Indonesia’s digital economy, without a doubt, has grown rapidly within the last five years. This success has led many studies to forecast that Indonesia will be the biggest player in digital economy across Southeast Asia region. Government has undertaken necessary efforts to create enabling environment for new startup digital companies to grow, including supportive regulation, easier access to capital through coordination with Indonesia’s Investment Coordinating Board, infrastructure provision, creation of e-Commerce Policy Roadmap, and many more.

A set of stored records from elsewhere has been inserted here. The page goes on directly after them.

Computed values

Q: What does HSE06 give for monoclinic Cd2Ta3O8 [C2/m] (in the unit cell of Mg2Ta3O8)?
A: The density of electronic states g(E) within roughly 0.4 eV on either side of the Fermi level is 0.177 states/eV per atom.

Task: estimate the r2SCAN+D3(BJ) result for rhombohedral TiSn2S3Se3 [R3] (remark: doubtful: the gap is so narrow that the bands may be inverted).
Answer: electron effective mass m* 0.55 m0

Q: What does PBEsol give for orthorhombic SnPd4In [Cmmm]?
A: The formation enthalpy is -0.47 eV atom⁻¹.

Task: estimate the HSE06 result for cubic LaAlO3 [Pm-3m].
Answer: optical absorption threshold at 10 per micron 6.817 eV, optical reflectivity at a wavelength of 589 nm 11.12 %, n(589 nm) 2.001, Im(ñ) at 589 nm 0.000, n(193 nm) 2.518 and Im(ñ) at 193 nm 0.033
Experiment gives LaAlO3 (R-3c) a refractive index of 2 (single crystal, at 611 nm).

Task: estimate the TM result for PtCoGa [C2/m] (remark: doubtful: it includes the strain energy of another functional's geometry).
Answer: formation enthalpy -0.39 eV atom⁻¹

Q: What does PBEsol give for hexagonal Mo2WN [P63/mmc]?
A: The min. optical phonon freq. at Γ (imag. as negative) is -32.03 1/cm.

Task: estimate the SevenNet-0 (machine-learned potential) result for hexagonal HfZr5O6 [P-62m].
Answer: stiffness matrix element C44 87.88 GPa, VRH Poisson's ratio 0.361, longitudinal sound velocity vl (polycrystalline) 5.886 km s⁻¹, vt (polycrystal) 2.747 km s⁻¹ and Debye temperature from elastic wave velocities 394.8 K

Q: What does PBEsol give for rhombohedral MgB2GeO6 [R-3] (at 4 GPa)?
A: The optical absorption threshold at 10 per micron is 5.746 eV, the optical reflectivity at a wavelength of 589 nm is 9.376 %, the n(589 nm) is 1.883, the Im(ñ) at 589 nm is 0.000, the n(193 nm) is 2.301 and the Im(ñ) at 193 nm is 0.304.

Task: estimate the PBEsol result for hexagonal U3Fe2NiAl3 [P-62m] (remark: doubtful).
Answer: magnetic moment 0.34 μB per atom

Q: What does HSE06+D3(BJ) give for triclinic C4H12F4O2Se2Sn2 [P-1] (at 4 GPa)?
A: The calculated minimum direct band gap is 4.737 eV.

Q: What does r2SCAN give for hexagonal barium nickelate [P63mc] (remark: doubtful)?
A: The electron effective mass m* is 1.48 m0.

Q: What does DD-RSH-CAM give for BaSnO3 [R-3] (at 15 GPa)?
A: The calculated minimum direct band gap is 6.611 eV.
When BaSnO3 (cubic perovskite, Pm-3m) at ambient pressure is measured, the smallest direct gap is 3.57 eV (single crystal, 300 K, STEM-EELS).

Task: estimate the WC result for VSe [P63/mmc] (+2.4% biaxial strain in the (10-10) plane) (remark: not the ground state).
Answer: calculated bandgap 0.00 eV

Task: estimate the PBEsol result for MgCdS2 [P-4m2].
Answer: stiffness matrix element C13 53.41 GPa, stiffness matrix element C33 69.44 GPa, stiffness matrix element C44 26.85 GPa, VRH Poisson's ratio 0.366, longitudinal sound velocity vl (polycrystalline) 4.859 km s⁻¹ and vt (polycrystal) 2.236 km s⁻¹

Task: estimate the HSE06 result for beta-lead(II) oxide [Pbcm] (uniaxially strained by -1% along [010]).
Answer: calculated minimum direct band gap 3.211 eV and median optical transition energy 6.167 eV
Experimentally, unstrained PbO (P4/nmm) has a smallest direct gap of 2.84 eV (300 K, optical absorption).

Task: estimate the BEEF-vdW result for RaNiCl6 [R-3m].
Answer: modulus of rigidity (Hill average) 6.36 GPa, E_Hill 16.93 GPa, stiffness matrix element C11 19.45 GPa, stiffness matrix element C12 10.58 GPa and stiffness matrix element C13 12.32 GPa

Task: estimate the r2SCAN result for hexagonal SrPdCu4 [P-6m2] (under biaxial strain of -1.5% in the (0001) plane).
Answer: strain along the (0001) plane normal 1.177 %

Q: What does HSE06 give for tetragonal silver gallium sulfide (uniaxially strained by +3% along [100])?
A: The cell parameter along the c axis is 10.30 angstrom, the density is 4.596 g/cc, the mean nearest-neighbor separation is 2.363 angstrom, the shortest center-to-vertex distance in the Ga coordination polyhedron is 2.289 angstrom, the longest Ga–X distance (X = first-shell neighbor) is 2.295 angstrom and the ⟨ε⊥⟩ is -1.183 %.
As measured, unstrained AgGaS2 (I-42d) has a = 5.74, c = 10.26 Å (powder XRD). As measured, unstrained AgGaS2 (chalcopyrite, I-42d) has a density of 4.72 g/cm³ (X-ray).

Q: What does r2SCAN give for tetragonal Cu2MnGeS4 [I-42m] (under biaxial strain of +2% in the (001) plane)?
A: The volume per atom is 19.2 Å³ per atom.

Task: estimate the SevenNet-l3i5 (machine-learned potential) result for tetragonal Hf3NbO8 [P-4m2] (remark: without LO-TO splitting).
Answer: highest phonon wavenumber at q = 0 (without LO–TO splitting) 658 1/cm

Task: estimate the LC-ωPBE result for BC8 silicon (+3% strain along [110], no Poisson relaxation).
Answer: strain energy 11.36 meV/atom and σ (uniaxial, tension positive) 6.652 GPa

Q: What does mTASK give for a 2D slab of ScGeBiTe4 (isotropic in-plane strain of +0.5%)?
A: The calculated minimum direct band gap is 1.274 eV.

Q: What does MGGAC give for tetragonal Co3AuN [P-4m2] (remark: not the ground state)?
A: The maximum local spin moment is 1.662 Bohr magnetons.

Q: What does HSE06 give for Sn2MgO3 [Pmn21] (+2% biaxial strain in the (001) plane)?
A: The optical absorption threshold at 10 per micron is 2.486 eV, the optical reflectivity at a wavelength of 589 nm is 19.84 %, the Im(ñ) at 589 nm is 0.002, the n(193 nm) is 1.686 and the Im(ñ) at 193 nm is 0.873.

However, the action hasn’t translated into a rigorous plan, particularly to produce highly skilled and competitive labors, including IT professionals to support the growing digital economy. Digital talent is a quintessential component in building the ecosystem of digital economy. Yet, Indonesia’s digital talents are still underdeveloped, and it needs serious attention from the government. According to Tempo (2018) from a million of population, Indonesia can only produce 278 highly skilled technicians in digital technology. With this attainment level, Indonesia is left behind from neighboring nations—Singapore, Malaysia, Thailand, India, and Vietnam. Digital ability ranks also put Indonesia in 59th rank, after Singapore (1st), Malaysia (24th), and Thailand (41st). This situation puts Indonesia to import more foreign talents to fill the position.

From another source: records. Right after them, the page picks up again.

Simulation summary

crystal	symmetry	measured	functional	result
orthorhombic CsScNpSe<sub>5</sub>	Cmcm	-	r2SCAN+rVV10 shifted to the HSE06 gap	refractive index at 589 nm (along a) 2.87; refractive index at 589 nm (along b) 2.94; refractive index at 589 nm (along c) 3.23
monoclinic Li<sub>2</sub>YbGeOS<sub>3</sub>	Cm	-	r2SCAN shifted to the HSE06 gap + spin-orbit coupling	refractive index at 589 nm (at 16° from c) 2.80; refractive index at 589 nm (at 56° from a) 2.98; refractive index at 589 nm (along b) 3.12
orthorhombic K<sub>2</sub>CuMgBr<sub>5</sub>	Cmc2<sub>1</sub>	-	r2SCAN+rVV10 shifted to the HSE06 gap	refractive index at 589 nm (along a) 1.83; refractive index at 589 nm (along b) 1.80; refractive index at 589 nm (along c) 1.81
monoclinic C<sub>22</sub>H<sub>12</sub>S	P2<sub>1</sub>	-	r2SCAN+rVV10 shifted to the HSE06 gap	refractive index at 589 nm (along b) 1.86; refractive index at 589 nm (at 28° from a) 2.37; refractive index at 589 nm (at 29° from c) 3.35
YBi3Te6	P21/m	-	r2SCAN shifted to the HSE06 gap + spin-orbit coupling	refractive index at 589 nm (at 30° from a) 4.27; refractive index at 589 nm (along b) 4.22; refractive index at 589 nm (at 50° from c) 4.39
orthorhombic PaO<sub>2</sub>Cl	Cmcm	-	r2SCAN shifted to the HSE06 gap + spin-orbit coupling	refractive index at 589 nm (along a) 2.04; refractive index at 589 nm (along b) 2.00; refractive index at 589 nm (along c) 2.12
monoclinic IrHBr<sub>4</sub>	C2/c	-	r2SCAN+rVV10 shifted to the HSE06 gap	refractive index at 589 nm (along b) 2.11; refractive index at 589 nm (at 28° from a) 2.19; refractive index at 589 nm (at 33° from c) 2.32
monoclinic CsSnH	P2<sub>1</sub>/m	-	r2SCAN+rVV10 shifted to the HSE06 gap	refractive index at 589 nm (at 11° from a) 2.45; refractive index at 589 nm (at 32° from c) 2.90; refractive index at 589 nm (along b) 3.90
RbH5	C2/m	-	r2SCAN shifted to the HSE06 gap	refractive index at 589 nm (along b) 1.61; refractive index at 589 nm (at 63° from a) 1.61; refractive index at 589 nm (at 26° from c) 1.98
PbAs2O6	P63/mcm	PbAs2O6 (P-31m): refractive index 2.2 (mean index, visible light), refractive index 2.2 (at 589 nm)	r2SCAN shifted to the HSE06 gap	refractive index at 589 nm (across c) 2.03; refractive index at 589 nm (along c) 2.06
rhombohedral PbEu<sub>2</sub>I<sub>6</sub>	R-3m	-	r2SCAN+rVV10 shifted to the HSE06 gap	refractive index at 589 nm (across c) 2.16; refractive index at 589 nm (along c) 2.06
orthorhombic PuSBr	Pmmn	-	r2SCAN+rVV10 shifted to the HSE06 gap	refractive index at 589 nm (along a) 2.30; refractive index at 589 nm (along b) 2.28; refractive index at 589 nm (along c) 2.11
triclinic C<sub>14</sub>H<sub>28</sub>MnN<sub>2</sub>O<sub>12</sub>S<sub>2</sub>	P-1	-	r2SCAN+rVV10 shifted to the HSE06 gap	refractive index at 589 nm (at 48° from c) 1.50; refractive index at 589 nm (at 14° from a) 1.66; refractive index at 589 nm (at 47° from c) 1.66
rhombohedral Na<sub>3</sub>CuSe<sub>2</sub>	R-3c	-	r2SCAN+rVV10 shifted to the HSE06 gap	refractive index at 589 nm (across c) 2.03; refractive index at 589 nm (along c) 2.30
AlBeY$_{2}$BO$_{7}$	P2$_{1}$	-	r2SCAN shifted to the HSE06 gap	refractive index at 589 nm (at 3° from a) 1.79; refractive index at 589 nm (along b) 1.81; refractive index at 589 nm (nearly perpendicular to the ab plane) 1.82
monoclinic AgGeTaO<sub>5</sub>	C2/c	-	r2SCAN shifted to the HSE06 gap	refractive index at 589 nm (perpendicular to the bc plane) 1.99; refractive index at 589 nm (along b) 2.01; refractive index at 589 nm (along c) 2.07
CsPb2PdBr8	P-1	-	r2SCAN+rVV10 shifted to the HSE06 gap	refractive index at 589 nm (at 48° from b) 2.60; refractive index at 589 nm (at 56° from c) 2.53; refractive index at 589 nm (at 34° from a) 2.90
Tb2SnI2	R-3m	-	r2SCAN+rVV10 shifted to the HSE06 gap	refractive index at 589 nm (across c) 1.43; refractive index at 589 nm (along c) 3.26
Na₄Dy₃ErSe₈	R-3m	-	r2SCAN+rVV10 shifted to the HSE06 gap	refractive index at 589 nm (across c) 2.59; refractive index at 589 nm (along c) 2.41
trigonal Rb<sub>2</sub>MoF<sub>6</sub>	P-3m1	-	r2SCAN+U shifted to the HSE06 gap	refractive index at 589 nm (across c) 1.59; refractive index at 589 nm (along c) 1.56
CuNiAlF6	P-31c	-	r2SCAN+U shifted to the HSE06 gap	refractive index at 589 nm (across c) 1.59; refractive index at 589 nm (along c) 1.58
trigonal NaLa(SO<sub>4</sub>)<sub>2</sub>·H<sub>2</sub>O	P3<sub>1</sub>21	refractive index 1.564 (single crystal, at 589 nm, in the basal plane), refractive index 1.586 (single crystal, at 589 nm, along c)	r2SCAN shifted to the HSE06 gap	refractive index at 589 nm (across c) 1.57; refractive index at 589 nm (along c) 1.60
tetragonal CsCd<sub>4</sub>P<sub>3</sub>	P4/mmm	-	r2SCAN+rVV10 shifted to the HSE06 gap	refractive index at 589 nm (across c) 3.74; refractive index at 589 nm (along c) 3.44
Ca4MnN4	P-1	-	r2SCAN shifted to the HSE06 gap	refractive index at 589 nm (at 54° from b) 2.64; refractive index at 589 nm (at 34° from c) 3.10; refractive index at 589 nm (at 56° from b) 3.31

In responding the issue, many government agencies, such as Ministries of Manpower and Communication and Information, lamented their concerns and willingness to produce more highly skilled of digital talents. Some undertaken efforts are including encouraging domestic and international industries to develop human resources and talents through training system and integrated professional certifications, and Digital Talent Scholarship. Yet, with these plans, Indonesia will still be far-reaching to conquer digital economy in the region. There are two conditions that government should be focused on. First off, government should focus more on developing the talents from basic level of education that emphasizes digital economy. Second, government should be ambitious in retaining state-business relations to provide the expertise that the sector needs, such as collaborating with top level technology companies.

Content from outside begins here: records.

Calculated properties

Calculations on the (110) surface of MgCN2 [I-42d] (9.5 Å film) with vdW-DF2 (remark: doubtful: the cells may differ in a second way, such as a distortion that only some of them made, so their differences needn't come from the stated change) yield a calculated min. direct gap of 3.932 eV.
With mBEEF, we obtain for KN3 [R-3m] a calculated min. direct gap of 4.526 eV.
With optPBE-vdW, we obtain for a (100) film of Fr4OCl2 (about 14 Å thick (on the ordered crystal's own axes), with Rb for the outermost Fr) (remark: doubtful: the gap is so narrow that the bands may be crossed or inverted) a calculated min. direct gap of 0.117 eV.
With HSE06, we obtain for Cs₂CuAuBr₆(100) [I4/mmm] (11.3 Å thick) a calculated min. direct gap of 1.533 eV.
With optB88-vdW, we obtain for KTlCdSnTe₄(001) [I222] (12.7 Å thick) a calculated min. direct gap of 1.272 eV.
With HISS+SOC, we obtain for Ca₂ScSbO₆(010) [P2₁/c] (11.3 Å thick) a calculated min. direct gap of 4.793 eV.
With r2SCAN, we obtain for KAsF6 [R-3m] a calculated min. direct gap of 6.361 eV.
Calculations on Mg₂CdZnSe₄(112̄0) [P3m1] (8.3 Å thick) with HSE06 yield a calculated min. direct gap of 3.069 eV.
With rSCAN, we obtain for FrRb₄H₅ [Immm] a calculated min. direct gap of 2.881 eV.
Calculations on the (110) surface plane of rubidium aluminate (RbAlO₂) [I4̄2d] (7.9 Å thick) with HSE12s yield a calculated min. direct gap of 4.513 eV.
With HSE06, we obtain for the (11-20) surface of Pb2CdSnSe4 [R3m] (6.3 Å film) a calculated min. direct gap of 0.754 eV.
Calculations on the (010) surface of Ga3AlN2As2 [Cm] (3.5 Å film) with HISS+SOC yield a calculated min. direct gap of 3.413 eV.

A learning lesson on focusing on those two conditions can be taken from the case of Singapore in how they create the IT professionals and talent to enable their digital economy ecosystem. First, Singapore’s educational system has started emphasizing information technology since late 1980s and has enabled them to produce 21.000 highly trained IT professionals. Second, the government focuses on building rigorous collaboration with private firms and universities, such as International Business Machines Corporation (IBM), National University of Singapore to provide training programs on information technology. The government also collaborates with Japanese firms to provide expertise to develop software locally. This includes the establishment of Japan-Singapore Institute of Software Technology (JSIST) and Japan-Singapore Artificial Intelligence Center (JSAIC). Some higher education level institutions, such as Center for Computer Studies and Ngee Ann Polytechnic have also been actively producing graduates with IT skills by 500 computer professionals annually. With this strategy, Singapore snatched the first rank in Asia for their human capital development.
Those solid plans are the concrete examples of what is necessary for Indonesia to create more IT professionals and talents to support the growing digital economy ecosystem. The government should not only focus on embracing the private sectors, but also having a concrete plan on building the skills from education, through contextualized curriculum with digital economy to ensure that all generations possess basic skills needed by disruptive world. Therefore, Indonesia can harness better its potential in digital economy.